Source passage>
Members of the Midlands Asian-American community talk about the recent violence and shootings in Atlanta.

COLUMBIA, S.C. — On March 16, a gunman in Atlanta, killed eight people at three businesses, six of those killed were Asian women. 

An elderly Asian woman in San Francisco was punched in the head while she was standing on the street.  

Events like these, and others, highlight some of what is happening across the county to members of the Asian-American community.   

Many in the Asian-American community believe these issues go deeper than surface-level verbal hate and violence and spoke out about it and what they think is key to a better understanding.  

Educators in the Asian-American community talked about their personal experiences living in the United States and some of the discrimination they have faced. 

“I feel a mutual understanding is not there," says Lin Ko who first came to the United States in 1989. She spent 23 years working as a branch manager for the Richland County Library.

“When I first came here, I was making a cup of tea," Ko says, "I had tea leaves in a glass cup and one of my coworkers asked 'who is cooking spinach in the cup?' That immediately clicked with me- ‘I need to do something.’”

Ko says over the years many people were surprised to see a petite Asian woman working as the manager, but most were very nice. 

While she was at the library, she spearheaded multiple multicultural programs to help with the understanding of Asian culture including the Let's Speak English Program that still continues after she retired seven years ago.

What to do>
Do these statements agree with the passage about the Midlands Asian-American community above? Answer yes or no for each, quoting the words that decide it. (a) The Atlanta gunman killed eight people at three businesses. (b) Lin Ko worked for the Richland County Library for 23 years. (c) The Let's Speak English Program ended when Ko retired.

Extracted data>
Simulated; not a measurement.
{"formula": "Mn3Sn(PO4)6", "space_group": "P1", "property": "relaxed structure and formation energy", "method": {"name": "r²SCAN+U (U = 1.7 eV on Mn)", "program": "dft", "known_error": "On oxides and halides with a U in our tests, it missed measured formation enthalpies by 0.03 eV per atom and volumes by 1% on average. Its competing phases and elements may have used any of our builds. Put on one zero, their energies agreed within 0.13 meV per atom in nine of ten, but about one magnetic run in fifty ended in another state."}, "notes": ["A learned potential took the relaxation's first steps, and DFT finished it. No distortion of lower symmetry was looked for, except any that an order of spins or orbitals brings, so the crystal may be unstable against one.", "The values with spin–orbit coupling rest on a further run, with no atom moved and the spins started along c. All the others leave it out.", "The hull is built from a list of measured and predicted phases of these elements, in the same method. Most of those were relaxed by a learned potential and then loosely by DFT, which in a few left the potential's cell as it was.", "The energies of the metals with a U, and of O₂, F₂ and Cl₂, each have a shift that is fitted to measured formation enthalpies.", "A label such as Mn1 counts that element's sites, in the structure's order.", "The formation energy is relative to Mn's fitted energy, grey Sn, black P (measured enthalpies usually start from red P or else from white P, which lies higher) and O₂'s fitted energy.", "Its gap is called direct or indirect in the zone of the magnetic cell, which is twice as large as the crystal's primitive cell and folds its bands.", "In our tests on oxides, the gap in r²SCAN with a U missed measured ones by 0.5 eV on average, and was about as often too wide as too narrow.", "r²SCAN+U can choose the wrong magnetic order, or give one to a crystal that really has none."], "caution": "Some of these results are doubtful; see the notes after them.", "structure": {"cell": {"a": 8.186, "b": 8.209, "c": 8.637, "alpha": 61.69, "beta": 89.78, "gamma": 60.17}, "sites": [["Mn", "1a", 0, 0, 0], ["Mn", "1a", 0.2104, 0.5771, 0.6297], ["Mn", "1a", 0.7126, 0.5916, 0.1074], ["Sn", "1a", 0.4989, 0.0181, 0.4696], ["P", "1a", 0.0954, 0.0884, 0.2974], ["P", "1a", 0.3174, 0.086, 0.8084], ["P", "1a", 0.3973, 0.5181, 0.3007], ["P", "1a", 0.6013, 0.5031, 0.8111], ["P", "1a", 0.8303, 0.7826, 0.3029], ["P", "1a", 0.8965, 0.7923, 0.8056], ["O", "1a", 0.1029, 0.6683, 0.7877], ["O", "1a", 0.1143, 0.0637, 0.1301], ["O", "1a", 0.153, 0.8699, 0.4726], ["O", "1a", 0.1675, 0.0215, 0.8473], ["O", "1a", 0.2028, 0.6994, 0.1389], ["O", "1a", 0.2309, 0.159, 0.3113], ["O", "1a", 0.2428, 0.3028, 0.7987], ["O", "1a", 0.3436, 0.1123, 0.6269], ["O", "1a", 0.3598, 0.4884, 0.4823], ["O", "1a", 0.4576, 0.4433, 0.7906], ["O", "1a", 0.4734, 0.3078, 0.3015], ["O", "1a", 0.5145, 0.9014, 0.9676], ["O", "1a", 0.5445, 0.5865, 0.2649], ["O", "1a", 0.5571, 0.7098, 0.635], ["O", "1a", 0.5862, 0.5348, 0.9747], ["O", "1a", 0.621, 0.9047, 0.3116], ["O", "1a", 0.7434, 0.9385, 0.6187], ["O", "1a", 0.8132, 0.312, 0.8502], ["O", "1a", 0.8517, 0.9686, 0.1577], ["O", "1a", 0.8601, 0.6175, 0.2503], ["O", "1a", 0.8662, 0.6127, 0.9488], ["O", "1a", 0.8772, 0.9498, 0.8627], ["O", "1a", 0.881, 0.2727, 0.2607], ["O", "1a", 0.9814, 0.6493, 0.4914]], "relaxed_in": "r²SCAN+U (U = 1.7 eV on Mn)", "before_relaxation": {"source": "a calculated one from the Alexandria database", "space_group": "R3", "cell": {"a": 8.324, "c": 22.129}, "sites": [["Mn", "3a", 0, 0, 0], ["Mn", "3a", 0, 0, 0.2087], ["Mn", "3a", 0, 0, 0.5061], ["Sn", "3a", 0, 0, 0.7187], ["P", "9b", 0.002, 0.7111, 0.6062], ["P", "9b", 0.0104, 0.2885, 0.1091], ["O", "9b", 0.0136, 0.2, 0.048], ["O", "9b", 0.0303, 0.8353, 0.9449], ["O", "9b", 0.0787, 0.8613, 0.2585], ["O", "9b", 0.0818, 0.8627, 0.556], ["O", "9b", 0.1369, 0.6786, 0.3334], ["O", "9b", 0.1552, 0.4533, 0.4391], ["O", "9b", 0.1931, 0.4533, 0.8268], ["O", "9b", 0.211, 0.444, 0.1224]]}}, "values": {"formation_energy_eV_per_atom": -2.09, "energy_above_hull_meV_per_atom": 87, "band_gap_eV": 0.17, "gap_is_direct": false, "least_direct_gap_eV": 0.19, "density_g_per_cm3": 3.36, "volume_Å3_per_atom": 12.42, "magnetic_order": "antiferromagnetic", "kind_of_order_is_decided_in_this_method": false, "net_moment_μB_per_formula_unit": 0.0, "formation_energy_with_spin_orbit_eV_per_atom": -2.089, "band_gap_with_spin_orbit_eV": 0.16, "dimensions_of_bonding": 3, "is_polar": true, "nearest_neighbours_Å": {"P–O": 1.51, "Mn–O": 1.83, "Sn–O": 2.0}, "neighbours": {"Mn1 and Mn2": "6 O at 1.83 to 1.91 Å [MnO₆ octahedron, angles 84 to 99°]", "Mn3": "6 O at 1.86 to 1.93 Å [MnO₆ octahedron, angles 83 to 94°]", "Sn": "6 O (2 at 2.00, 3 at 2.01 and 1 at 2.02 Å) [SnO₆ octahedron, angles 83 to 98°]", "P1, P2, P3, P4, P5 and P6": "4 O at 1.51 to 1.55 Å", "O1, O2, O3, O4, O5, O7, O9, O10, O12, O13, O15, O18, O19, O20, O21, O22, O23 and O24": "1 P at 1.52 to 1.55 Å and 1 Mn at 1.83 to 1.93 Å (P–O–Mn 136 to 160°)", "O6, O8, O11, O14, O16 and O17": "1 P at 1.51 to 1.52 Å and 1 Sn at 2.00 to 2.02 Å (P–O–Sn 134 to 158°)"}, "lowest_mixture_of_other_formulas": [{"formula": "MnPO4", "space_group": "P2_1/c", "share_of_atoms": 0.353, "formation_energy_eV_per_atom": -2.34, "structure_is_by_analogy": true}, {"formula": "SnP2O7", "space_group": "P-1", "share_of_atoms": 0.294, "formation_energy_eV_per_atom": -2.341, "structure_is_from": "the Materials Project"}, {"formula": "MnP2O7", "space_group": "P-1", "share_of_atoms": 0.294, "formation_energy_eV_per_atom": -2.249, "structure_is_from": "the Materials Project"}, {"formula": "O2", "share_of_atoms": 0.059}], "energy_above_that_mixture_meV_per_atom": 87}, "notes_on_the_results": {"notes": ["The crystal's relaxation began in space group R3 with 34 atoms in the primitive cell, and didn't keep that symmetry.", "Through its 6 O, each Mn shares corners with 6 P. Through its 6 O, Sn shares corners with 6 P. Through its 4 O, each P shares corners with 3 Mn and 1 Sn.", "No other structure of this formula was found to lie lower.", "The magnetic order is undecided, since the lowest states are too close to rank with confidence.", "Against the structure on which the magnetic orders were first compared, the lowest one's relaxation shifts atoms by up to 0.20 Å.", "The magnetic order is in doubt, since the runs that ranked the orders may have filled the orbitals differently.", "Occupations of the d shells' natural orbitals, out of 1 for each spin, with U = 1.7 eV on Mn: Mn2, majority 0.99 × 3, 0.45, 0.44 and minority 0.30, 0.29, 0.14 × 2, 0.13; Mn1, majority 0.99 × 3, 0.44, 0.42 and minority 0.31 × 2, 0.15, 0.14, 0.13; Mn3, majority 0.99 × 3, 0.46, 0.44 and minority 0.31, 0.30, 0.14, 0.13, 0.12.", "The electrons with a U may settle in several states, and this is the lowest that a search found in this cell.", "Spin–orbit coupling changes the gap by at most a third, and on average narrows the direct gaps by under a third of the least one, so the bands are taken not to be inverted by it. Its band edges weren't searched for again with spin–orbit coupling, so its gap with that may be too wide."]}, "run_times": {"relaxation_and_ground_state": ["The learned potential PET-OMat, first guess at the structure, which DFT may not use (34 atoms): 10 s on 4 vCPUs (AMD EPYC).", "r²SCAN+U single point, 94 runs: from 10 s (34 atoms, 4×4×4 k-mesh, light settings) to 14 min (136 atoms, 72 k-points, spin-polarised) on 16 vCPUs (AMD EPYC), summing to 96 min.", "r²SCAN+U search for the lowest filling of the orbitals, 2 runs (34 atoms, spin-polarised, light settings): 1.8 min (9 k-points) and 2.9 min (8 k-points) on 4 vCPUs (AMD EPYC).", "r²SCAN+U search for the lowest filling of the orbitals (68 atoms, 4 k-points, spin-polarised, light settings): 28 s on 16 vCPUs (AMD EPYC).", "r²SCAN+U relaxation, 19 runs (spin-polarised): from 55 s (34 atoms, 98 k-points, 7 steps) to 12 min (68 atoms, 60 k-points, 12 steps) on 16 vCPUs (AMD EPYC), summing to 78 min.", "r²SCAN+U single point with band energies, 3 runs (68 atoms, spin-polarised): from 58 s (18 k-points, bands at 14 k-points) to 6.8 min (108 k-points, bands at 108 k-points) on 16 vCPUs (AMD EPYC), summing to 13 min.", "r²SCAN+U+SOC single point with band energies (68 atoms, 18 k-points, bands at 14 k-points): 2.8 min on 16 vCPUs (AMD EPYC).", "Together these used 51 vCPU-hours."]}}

--

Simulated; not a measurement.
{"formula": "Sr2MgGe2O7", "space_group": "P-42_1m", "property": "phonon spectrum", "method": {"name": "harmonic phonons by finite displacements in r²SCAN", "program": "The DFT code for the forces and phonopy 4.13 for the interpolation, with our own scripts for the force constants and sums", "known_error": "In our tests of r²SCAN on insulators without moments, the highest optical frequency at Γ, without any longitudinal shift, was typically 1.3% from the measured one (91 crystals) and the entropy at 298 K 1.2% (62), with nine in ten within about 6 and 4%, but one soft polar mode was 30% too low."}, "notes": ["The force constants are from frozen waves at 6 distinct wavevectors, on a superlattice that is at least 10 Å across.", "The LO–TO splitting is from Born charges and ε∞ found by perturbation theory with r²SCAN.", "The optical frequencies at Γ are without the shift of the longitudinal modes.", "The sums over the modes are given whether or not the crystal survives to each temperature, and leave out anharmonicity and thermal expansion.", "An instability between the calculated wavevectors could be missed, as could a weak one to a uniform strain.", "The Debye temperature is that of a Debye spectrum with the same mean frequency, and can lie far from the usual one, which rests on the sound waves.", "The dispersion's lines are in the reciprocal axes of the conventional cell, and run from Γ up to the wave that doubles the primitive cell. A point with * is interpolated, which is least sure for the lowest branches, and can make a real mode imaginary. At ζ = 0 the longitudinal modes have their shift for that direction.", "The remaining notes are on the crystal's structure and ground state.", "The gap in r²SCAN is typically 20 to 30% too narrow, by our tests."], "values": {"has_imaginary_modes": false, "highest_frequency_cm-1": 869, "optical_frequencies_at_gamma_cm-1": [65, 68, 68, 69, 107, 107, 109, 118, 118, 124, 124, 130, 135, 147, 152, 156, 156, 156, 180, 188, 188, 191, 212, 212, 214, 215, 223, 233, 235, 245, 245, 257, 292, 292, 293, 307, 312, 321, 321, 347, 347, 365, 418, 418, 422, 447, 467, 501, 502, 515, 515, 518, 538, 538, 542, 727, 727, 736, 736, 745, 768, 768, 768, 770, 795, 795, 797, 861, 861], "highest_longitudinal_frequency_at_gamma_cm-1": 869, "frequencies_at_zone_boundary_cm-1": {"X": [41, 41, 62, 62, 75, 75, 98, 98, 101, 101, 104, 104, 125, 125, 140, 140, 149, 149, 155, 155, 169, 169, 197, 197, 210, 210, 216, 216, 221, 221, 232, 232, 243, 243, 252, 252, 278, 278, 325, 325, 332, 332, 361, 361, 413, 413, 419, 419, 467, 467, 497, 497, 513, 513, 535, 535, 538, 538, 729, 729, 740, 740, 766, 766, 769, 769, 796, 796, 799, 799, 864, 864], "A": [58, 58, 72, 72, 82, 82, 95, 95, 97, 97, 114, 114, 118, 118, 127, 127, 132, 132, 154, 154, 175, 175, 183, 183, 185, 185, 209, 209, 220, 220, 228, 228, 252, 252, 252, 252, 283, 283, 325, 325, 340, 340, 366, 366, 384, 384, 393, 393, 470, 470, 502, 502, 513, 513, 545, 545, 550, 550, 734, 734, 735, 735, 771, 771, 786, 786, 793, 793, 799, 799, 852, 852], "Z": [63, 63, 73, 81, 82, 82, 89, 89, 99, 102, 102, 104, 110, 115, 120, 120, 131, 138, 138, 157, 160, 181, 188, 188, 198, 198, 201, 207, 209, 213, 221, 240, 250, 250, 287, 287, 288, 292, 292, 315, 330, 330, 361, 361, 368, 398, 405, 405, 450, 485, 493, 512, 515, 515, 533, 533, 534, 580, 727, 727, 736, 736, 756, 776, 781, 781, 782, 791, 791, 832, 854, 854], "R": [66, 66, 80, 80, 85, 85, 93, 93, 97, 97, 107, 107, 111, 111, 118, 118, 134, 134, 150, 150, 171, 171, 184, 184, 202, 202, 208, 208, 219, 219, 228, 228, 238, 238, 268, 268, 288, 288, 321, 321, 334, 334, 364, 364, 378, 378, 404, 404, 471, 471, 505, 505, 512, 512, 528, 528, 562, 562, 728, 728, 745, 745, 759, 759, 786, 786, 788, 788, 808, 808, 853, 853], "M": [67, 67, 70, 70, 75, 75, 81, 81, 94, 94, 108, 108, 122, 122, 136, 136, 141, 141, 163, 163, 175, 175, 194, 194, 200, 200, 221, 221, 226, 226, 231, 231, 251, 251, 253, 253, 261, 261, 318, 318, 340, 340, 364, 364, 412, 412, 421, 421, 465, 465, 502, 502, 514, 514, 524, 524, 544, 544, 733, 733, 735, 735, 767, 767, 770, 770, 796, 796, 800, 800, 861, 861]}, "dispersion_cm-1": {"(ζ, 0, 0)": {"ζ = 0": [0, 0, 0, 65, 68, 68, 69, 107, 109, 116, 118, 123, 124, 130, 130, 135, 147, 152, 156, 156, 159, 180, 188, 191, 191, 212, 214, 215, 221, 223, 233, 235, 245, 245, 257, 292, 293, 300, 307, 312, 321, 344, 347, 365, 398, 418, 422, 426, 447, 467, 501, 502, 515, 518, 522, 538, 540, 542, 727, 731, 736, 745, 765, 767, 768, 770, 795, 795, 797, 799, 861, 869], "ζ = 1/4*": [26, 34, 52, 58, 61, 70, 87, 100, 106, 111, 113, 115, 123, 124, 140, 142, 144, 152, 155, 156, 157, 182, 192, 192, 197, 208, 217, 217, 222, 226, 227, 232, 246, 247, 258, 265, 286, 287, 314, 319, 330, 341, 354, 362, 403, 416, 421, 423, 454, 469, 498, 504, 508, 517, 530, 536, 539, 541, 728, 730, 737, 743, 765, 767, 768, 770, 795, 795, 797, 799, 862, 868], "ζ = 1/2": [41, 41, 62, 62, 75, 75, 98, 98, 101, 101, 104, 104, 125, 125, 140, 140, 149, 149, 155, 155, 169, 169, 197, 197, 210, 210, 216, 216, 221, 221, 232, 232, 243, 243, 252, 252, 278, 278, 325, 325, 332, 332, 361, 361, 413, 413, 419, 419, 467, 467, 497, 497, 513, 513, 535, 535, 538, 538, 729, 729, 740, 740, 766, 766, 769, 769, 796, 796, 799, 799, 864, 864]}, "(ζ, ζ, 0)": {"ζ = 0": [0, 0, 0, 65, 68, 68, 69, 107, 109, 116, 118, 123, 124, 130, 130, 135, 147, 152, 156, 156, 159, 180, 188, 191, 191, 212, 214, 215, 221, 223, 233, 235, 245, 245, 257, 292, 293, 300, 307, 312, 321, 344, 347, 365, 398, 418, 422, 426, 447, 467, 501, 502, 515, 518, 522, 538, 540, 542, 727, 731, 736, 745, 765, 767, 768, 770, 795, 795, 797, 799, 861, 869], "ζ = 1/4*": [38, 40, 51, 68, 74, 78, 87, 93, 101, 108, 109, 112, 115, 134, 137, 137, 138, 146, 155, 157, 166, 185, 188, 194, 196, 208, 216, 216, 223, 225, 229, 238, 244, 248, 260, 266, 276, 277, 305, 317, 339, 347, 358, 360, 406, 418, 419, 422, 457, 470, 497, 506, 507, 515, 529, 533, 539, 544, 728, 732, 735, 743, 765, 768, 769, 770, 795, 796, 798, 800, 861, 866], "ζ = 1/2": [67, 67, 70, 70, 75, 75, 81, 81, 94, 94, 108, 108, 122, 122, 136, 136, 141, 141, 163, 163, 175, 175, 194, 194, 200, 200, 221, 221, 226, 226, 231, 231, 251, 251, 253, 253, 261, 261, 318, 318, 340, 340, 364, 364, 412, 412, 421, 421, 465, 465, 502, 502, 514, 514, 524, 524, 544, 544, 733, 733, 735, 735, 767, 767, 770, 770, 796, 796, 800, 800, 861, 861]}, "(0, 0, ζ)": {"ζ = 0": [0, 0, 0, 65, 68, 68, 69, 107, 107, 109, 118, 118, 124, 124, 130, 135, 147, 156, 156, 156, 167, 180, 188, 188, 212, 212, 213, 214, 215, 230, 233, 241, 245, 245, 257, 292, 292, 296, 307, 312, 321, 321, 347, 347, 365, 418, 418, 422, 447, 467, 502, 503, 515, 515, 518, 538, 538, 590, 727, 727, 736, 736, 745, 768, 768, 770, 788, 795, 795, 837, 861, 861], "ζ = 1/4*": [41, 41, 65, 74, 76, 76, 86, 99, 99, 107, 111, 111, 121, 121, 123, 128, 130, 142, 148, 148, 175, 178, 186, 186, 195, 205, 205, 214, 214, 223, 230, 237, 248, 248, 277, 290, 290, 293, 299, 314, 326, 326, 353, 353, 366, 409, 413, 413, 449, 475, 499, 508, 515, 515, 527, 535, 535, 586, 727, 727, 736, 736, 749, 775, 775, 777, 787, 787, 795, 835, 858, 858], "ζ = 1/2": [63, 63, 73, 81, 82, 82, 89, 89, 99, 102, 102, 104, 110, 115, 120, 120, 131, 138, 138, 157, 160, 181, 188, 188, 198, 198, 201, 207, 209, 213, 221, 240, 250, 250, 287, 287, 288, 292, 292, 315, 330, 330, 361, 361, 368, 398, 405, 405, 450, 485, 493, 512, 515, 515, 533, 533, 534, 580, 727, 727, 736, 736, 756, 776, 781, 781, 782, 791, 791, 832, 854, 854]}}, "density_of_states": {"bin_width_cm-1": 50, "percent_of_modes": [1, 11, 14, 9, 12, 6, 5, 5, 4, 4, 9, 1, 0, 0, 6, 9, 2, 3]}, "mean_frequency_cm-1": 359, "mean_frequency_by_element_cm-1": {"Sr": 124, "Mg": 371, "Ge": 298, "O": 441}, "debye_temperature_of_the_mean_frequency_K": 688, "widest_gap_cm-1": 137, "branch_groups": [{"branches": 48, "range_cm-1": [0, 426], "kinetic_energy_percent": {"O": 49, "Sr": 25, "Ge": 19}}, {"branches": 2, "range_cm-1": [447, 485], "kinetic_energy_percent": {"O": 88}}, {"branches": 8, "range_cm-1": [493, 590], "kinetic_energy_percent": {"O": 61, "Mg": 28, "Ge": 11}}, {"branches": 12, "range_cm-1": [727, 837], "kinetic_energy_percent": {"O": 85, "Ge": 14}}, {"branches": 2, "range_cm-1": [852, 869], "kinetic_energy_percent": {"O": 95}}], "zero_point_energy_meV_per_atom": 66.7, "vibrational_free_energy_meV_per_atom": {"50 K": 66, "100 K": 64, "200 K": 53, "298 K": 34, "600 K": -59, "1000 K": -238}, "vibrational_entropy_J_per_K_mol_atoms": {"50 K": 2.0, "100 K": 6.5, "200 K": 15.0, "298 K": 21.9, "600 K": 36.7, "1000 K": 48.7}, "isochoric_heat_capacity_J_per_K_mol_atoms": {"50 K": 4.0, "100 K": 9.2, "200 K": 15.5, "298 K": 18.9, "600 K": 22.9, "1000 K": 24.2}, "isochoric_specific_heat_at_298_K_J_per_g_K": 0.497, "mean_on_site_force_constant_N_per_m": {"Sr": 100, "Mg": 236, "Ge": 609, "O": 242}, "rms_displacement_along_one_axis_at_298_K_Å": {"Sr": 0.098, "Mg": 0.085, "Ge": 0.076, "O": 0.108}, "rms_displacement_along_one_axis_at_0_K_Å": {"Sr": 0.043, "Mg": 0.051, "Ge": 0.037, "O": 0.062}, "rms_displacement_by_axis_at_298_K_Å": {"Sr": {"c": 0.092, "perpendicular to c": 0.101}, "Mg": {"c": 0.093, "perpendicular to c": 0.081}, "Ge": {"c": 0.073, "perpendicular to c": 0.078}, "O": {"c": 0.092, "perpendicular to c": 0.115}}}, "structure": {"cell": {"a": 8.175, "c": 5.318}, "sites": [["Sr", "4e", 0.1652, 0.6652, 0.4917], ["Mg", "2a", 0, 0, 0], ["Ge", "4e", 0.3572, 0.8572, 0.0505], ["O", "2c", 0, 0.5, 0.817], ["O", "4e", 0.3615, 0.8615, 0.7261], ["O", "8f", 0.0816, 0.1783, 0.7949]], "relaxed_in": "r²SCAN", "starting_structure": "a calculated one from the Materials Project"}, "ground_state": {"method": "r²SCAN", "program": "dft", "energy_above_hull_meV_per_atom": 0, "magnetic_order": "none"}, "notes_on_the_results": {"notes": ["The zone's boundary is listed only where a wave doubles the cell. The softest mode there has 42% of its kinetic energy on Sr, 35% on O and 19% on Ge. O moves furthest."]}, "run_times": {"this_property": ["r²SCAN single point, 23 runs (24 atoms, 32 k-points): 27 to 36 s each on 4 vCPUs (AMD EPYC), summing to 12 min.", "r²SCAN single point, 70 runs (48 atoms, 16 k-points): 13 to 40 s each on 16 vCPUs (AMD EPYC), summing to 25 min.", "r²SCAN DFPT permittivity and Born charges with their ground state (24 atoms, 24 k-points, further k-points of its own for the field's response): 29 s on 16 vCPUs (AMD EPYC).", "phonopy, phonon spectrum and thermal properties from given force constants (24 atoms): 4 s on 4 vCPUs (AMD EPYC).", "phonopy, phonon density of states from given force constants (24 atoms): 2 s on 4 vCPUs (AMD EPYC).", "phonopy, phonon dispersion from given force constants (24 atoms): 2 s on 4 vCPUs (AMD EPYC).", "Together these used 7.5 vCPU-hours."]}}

--

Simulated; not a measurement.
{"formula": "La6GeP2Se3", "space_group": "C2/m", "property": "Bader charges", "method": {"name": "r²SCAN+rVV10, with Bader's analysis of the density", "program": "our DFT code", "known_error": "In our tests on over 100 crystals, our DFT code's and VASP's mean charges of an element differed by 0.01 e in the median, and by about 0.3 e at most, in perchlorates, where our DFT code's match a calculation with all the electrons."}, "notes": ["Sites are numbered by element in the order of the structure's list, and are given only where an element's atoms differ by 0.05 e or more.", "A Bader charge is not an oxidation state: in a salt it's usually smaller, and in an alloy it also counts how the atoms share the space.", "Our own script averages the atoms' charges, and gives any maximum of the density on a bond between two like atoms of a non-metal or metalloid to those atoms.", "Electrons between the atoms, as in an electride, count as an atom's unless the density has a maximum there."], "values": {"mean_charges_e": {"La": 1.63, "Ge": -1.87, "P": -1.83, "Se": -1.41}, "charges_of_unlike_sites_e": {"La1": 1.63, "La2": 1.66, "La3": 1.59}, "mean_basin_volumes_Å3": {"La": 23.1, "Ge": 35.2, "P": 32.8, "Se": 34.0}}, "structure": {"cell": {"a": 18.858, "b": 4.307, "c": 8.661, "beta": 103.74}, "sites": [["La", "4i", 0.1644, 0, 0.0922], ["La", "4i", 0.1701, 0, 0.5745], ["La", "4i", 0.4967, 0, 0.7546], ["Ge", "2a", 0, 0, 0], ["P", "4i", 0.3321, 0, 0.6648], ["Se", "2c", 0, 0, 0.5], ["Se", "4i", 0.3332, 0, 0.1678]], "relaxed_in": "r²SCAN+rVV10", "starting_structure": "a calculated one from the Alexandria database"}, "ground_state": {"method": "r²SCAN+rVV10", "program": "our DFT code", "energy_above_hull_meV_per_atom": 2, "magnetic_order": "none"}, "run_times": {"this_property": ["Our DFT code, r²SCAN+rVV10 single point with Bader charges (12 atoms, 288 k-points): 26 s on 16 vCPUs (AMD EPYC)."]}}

Reply>
(a) Yes: "killed eight people at three businesses"
(b) Yes: "She spent 23 years working as a branch manager for the Richland County Library"
(c) No: "the Let's Speak English Program that still continues after she retired seven years ago"